He was on the train

He was in the seat behind me, his stray hand almost ruffling my hair. And he was on the phone, on the train, for two hours. I know that this is not an unusual event, really, and that satirists have been at the users of mobile phones for a considerable period of time (one of my favourite I’m Sorry I Haven’t A Clue cracks was Graeme Garden’s response to being asked to provide historical telegrams you wouldn’t expect to hear: his was George Stephenson, ‘I’m On The Train’). But this was a spectacular event. In a loud Irish accent, the guy behind me made a series of phone calls, only interrupted by breaks in signal, for about two hours, maybe more. He spoke at the top of his voice to all of the callers, and one of them was either shouting or he’d put them on loudspeaker. His voice sprawled across the carriage. If anyone there had had a little more nerve, there might have been an insurrection.

For most of the conversations, however, he was re-defining the meaning of conversation. What he was carrying on was a sequence of interrupted monologues, during which the hapless recipients, like the rest of us in the carriage, were treated to his account of his prowess at squash, his friend who was inside for 9 months but would be tagged when he got out, the price he had paid for a car (£3400, a steal, he reckoned), and a variety of other subjects in which persons unknown were treated to the lash of his opinion.
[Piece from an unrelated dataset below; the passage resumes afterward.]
Computed values

According to r2SCAN, the Mössbauer hyperfine parameters of 99Ru in FeRu₄Ir₄ [I4/mmm, #139] has a ruthenium isomer shift referenced to metallic ruthenium of -0.06 mm/s, a signed quadrupole coupling constant (QCC) of Ru of 0.15 mm/s, a Vzz(Ru) of 1.90 ×10²¹ V/m² and an asymmetry parameter η of the Ru EFG tensor of 0.11. At the r2SCAN level, the Mössbauer hyperfine parameters of 99Ru in TaRuRhAl [F4̄3m, #216] shows a ruthenium isomer shift referenced to metallic ruthenium of -0.22 mm/s and a signed quadrupole coupling constant (QCC) of Ru of 0.00 mm/s.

In trains these days, they have a carriage called ‘The Quiet Zone’, in which there is supposed to be no talking, no mobiles, no iPoddery, no nothing except sitting bolt upright and looking out at the countryside flashing by. The Detention Carriage, it should be called. But after yesterday’s insouciant performance by Mr. Unknown of Eire, I suggest that they need to have an Unquiet Zone, into which all those with a tendency towards verbal diarrhoea or a penchant for expressing tedious opinions at top volume should be shoved.

It was of course cowardly of me, but any instinct to say ‘Look here, old bean, what about a little bit of hush, what?’ was suppressed by my natural English reticence, and a vague (and probably racist) fear that I might be punched in the mouth. I would like to have been applauded as a hero (as I certainly would have been), but I wanted to get home in one piece. I am a fully-signed-up coward, I admit it.